Ramadan ends with a massive celebration called "Eid al-Fitr" which includes a lot of eating (surprise, surprise), gift-giving, family time, long hours of dinner parties, and other traditions that vary based on culture and geographic location. This year, Eid al-Fitr will fall on Monday, July 28nd (wait that is actually tomorrow...) or the next day (it's based on the moon sighting!), so be sure to congratulate your Muslim friends on surviving another month of fasting!

But of course, you don’t have to be Muslim or even religious at all to fast! I encourage you to give it a go and try it out for a day or two (although the first week is always the hardest) and share your experiences!

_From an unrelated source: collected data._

Si 1.007 4.577 6.898
H 1.956 8.568 7.009
H 10.335 1.802 7.179
N 3.734 6.919 7.282
Si 5.192 1.868 7.478
N 3.711 2.662 7.536
N 8.811 6.255 7.483
H 2.967 10.382 7.474
N 5.474 0.144 7.553
H 8.732 0.884 7.606
H 11.187 8.916 7.608
N 0.959 6.191 7.706
Si 7.428 7.49 7.714
N 8.138 0.096 7.828
Si 4.791 5.75 7.882
Si 2.231 7.385 7.867
N 10.335 8.554 8.019
N 1.193 3.546 8.275
Si 10.277 6.88 8.401
N 3.258 10.443 8.433
Si 10.619 2.415 8.501
N 6.178 6.616 8.522
Si 6.697 0.455 8.707
N 6.376 2.136 8.839
Si 2.889 3.427 8.774
Si 9.291 9.658 8.783
Si 8.696 4.95 8.914
N 7.897 8.588 8.904
N 9.094 3.269 8.985
N 3.942 4.813 9.137
N 2.371 7.853 9.543
Si 2.249 0.793 9.618
N 0.525 1.126 9.563
Si 3.482 9.26 9.628
Si 7.493 3.024 9.845
N 9.812 5.963 9.785
N 7.278 4.736 9.902
N 3.022 2.276 10.032
N 4.976 8.628 10.001
Si 6.64 8.913 10.041
Si 6.436 6.2 10.215
N 7.103 10.526 10.344
N 9.64 10.493 10.322
Si 3.914 5.113 10.819
N 3.397 10.554 10.813
Si 10.52 0.231 10.895
N 2.285 5.441 11.131
Si 1.935 7.125 11.079
N 7.051 7.587 11.095
H 0.392 3.672 11.224
N 5.035 6.275 11.247
N 7.724 2.418 11.466
Si 10.043 5.721 11.453
Si 8.415 10.32 11.521
Si 4.702 7.931 11.612
N 0.96 9.656 11.638
Si 3.611 2.442 11.658
N 4.519 3.824 11.69
N 10.31 4.033 11.721
N 11.1 7.045 11.772
H 1.943 5.056 12.007
N 3.036 7.983 12.142
N 4.733 1.242 12.189
Si 4.374 10.683 12.248
N 10.461 1.323 12.263
Si 9.345 2.704 12.289
N 8.952 8.854 12.397
H 5.056 4.011 12.533
N 8.76 6.03 12.546
Si 10.623 8.551 12.454
Si 6.409 1.734 12.554
Si 7.916 7.496 12.553
N 5.267 9.264 12.579
N 2.255 2.571 12.729
N 7.374 0.367 12.912
Si 2.139 9.307 12.864
Si 1.227 1.305 13.237
H 8.463 5.276 13.154
N 2.94 10.763 13.343
H 2.396 3.288 13.435
H 5.766 9.106 13.451
H 7.875 10.656 13.745
N 6.119 2.82 13.846
N 9.006 3.172 13.925
N 0.855 8.773 13.907
N 6.998 7.608 14.022
H 6.861 3.37 14.249
H 6.321 6.874 14.203
H 9.724 3.736 14.362
H 5.386 2.583 14.506
H 8.605 2.509 14.575
H 0.965 8.049 14.605
H 3.146 0.805 14.949
H 7.565 7.723 14.854
N 0.842 1.495 14.953
H 10.714 2.016 15.119
H 0.689 0.569 15.354
F 1.831 3.771 15.359
O 3.461 1.484 15.572
Si 2.364 2.502 16.211
F 3.389 3.339 17.121
F 1.362 2.037 17.361

A slab (3 F, 30 H, 45 N, 1 O and 31 Si atoms), relaxed in r2SCAN+rVV10 with the first 39 atoms held:
110
Lattice="10.7284 0 0 0.5929 10.8538 0 0 0 25" pbc="T T F"
H 2.188 4.547 6
H 5.754 2.33 6.18
H 10.494 4.261 6.169
H 3.997 7.335 6.398
H 6.981 8.052 6.418
H 3.483 2.948 6.589
H 6.258 10.457 6.727
H 5.228 4.859 6.786
Si 1.007 4.577 6.898
H 1.956 8.568 7.009
H 10.335 1.802 7.179
N 3.734 6.919 7.282
Si 5.192 1.868 7.478
N 3.711 2.662 7.536
N 8.811 6.255 7.483
H 2.967 10.382 7.474
N 5.474 0.144 7.553
H 8.732 0.884 7.606
H 11.187 8.916 7.608
N 0.959 6.191 7.706
Si 7.428 7.49 7.714
N 8.138 0.096 7.828
Si 4.791 5.75 7.882
Si 2.231 7.385 7.867
N 10.335 8.554 8.019
N 1.193 3.546 8.275
Si 10.277 6.88 8.401
N 3.258 10.443 8.433
Si 10.619 2.415 8.501
N 6.178 6.616 8.522
Si 6.697 0.455 8.707
N 6.376 2.136 8.839
Si 2.889 3.427 8.774
Si 9.291 9.658 8.783
Si 8.696 4.95 8.914
N 7.897 8.588 8.904
N 9.094 3.269 8.985
N 3.942 4.813 9.137
N 2.371 7.853 9.543
Si 2.243 0.793 9.619
N 0.521 1.116 9.551
Si 3.482 9.261 9.63
Si 7.498 3.022 9.84
N 9.81 5.965 9.783
N 7.278 4.734 9.902
N 2.997 2.285 10.048
N 4.977 8.63 10.004
Si 6.641 8.913 10.042
Si 6.437 6.198 10.214
N 7.103 10.527 10.345
N 9.644 10.49 10.325
Si 3.917 5.11 10.819
N 3.394 10.558 10.817
Si 10.528 0.229 10.896
N 2.288 5.432 11.135
Si 1.937 7.115 11.078
N 7.053 7.585 11.093
H 0.398 3.684 11.206
N 5.037 6.274 11.246
Si 10.042 5.72 11.449
N 7.741 2.402 11.45
Si 8.419 10.32 11.522
Si 4.704 7.93 11.613
N 0.958 9.651 11.64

If you have any questions, don’t hesitate to ask in the comments or speak with your local friendly Muslim.* Traditions and interpretations do vary, so for best results consult with a variety of sources!
*beware: during Ramadan we get a bit grumpy after a long day of fasting, right before sunset, so best to save the questions until after we’ve broken fast for the day ;)


Ramadan Mobarak/Ramadan Kareem/Happy Ramadan to all who are observing! (maybe) Last day!

P.S. Feel free/you’re encouraged to share this post with any and all your friends who might want to learn a thing or two about Islam/Ramadan. 
P.P.S. On that note I am severely backlogged with posts from Morocco so just hold tight!
P.P.P.S. Again, my apologies for not posting in forever! I’m trying my best to resolve this!
P.P.P.P.S. The first photo is a little sneak peek from a shoot with Youssef Harzy--can't wait to show you the rest of the shoot!
P.P.P.P.P.S (this is really getting out of hand sorry about that)

Thoughts and prayers are going to the hundreds of innocent men, women, and children currently being massacred in occupied Palestine #supportgaza
I really do urge you to, if you haven't already, read up on what is happening--more than 1000 deaths in 20 days is not making world headlines, so it's up to you to do the research and learn for yourself what the situation is on the ground right now!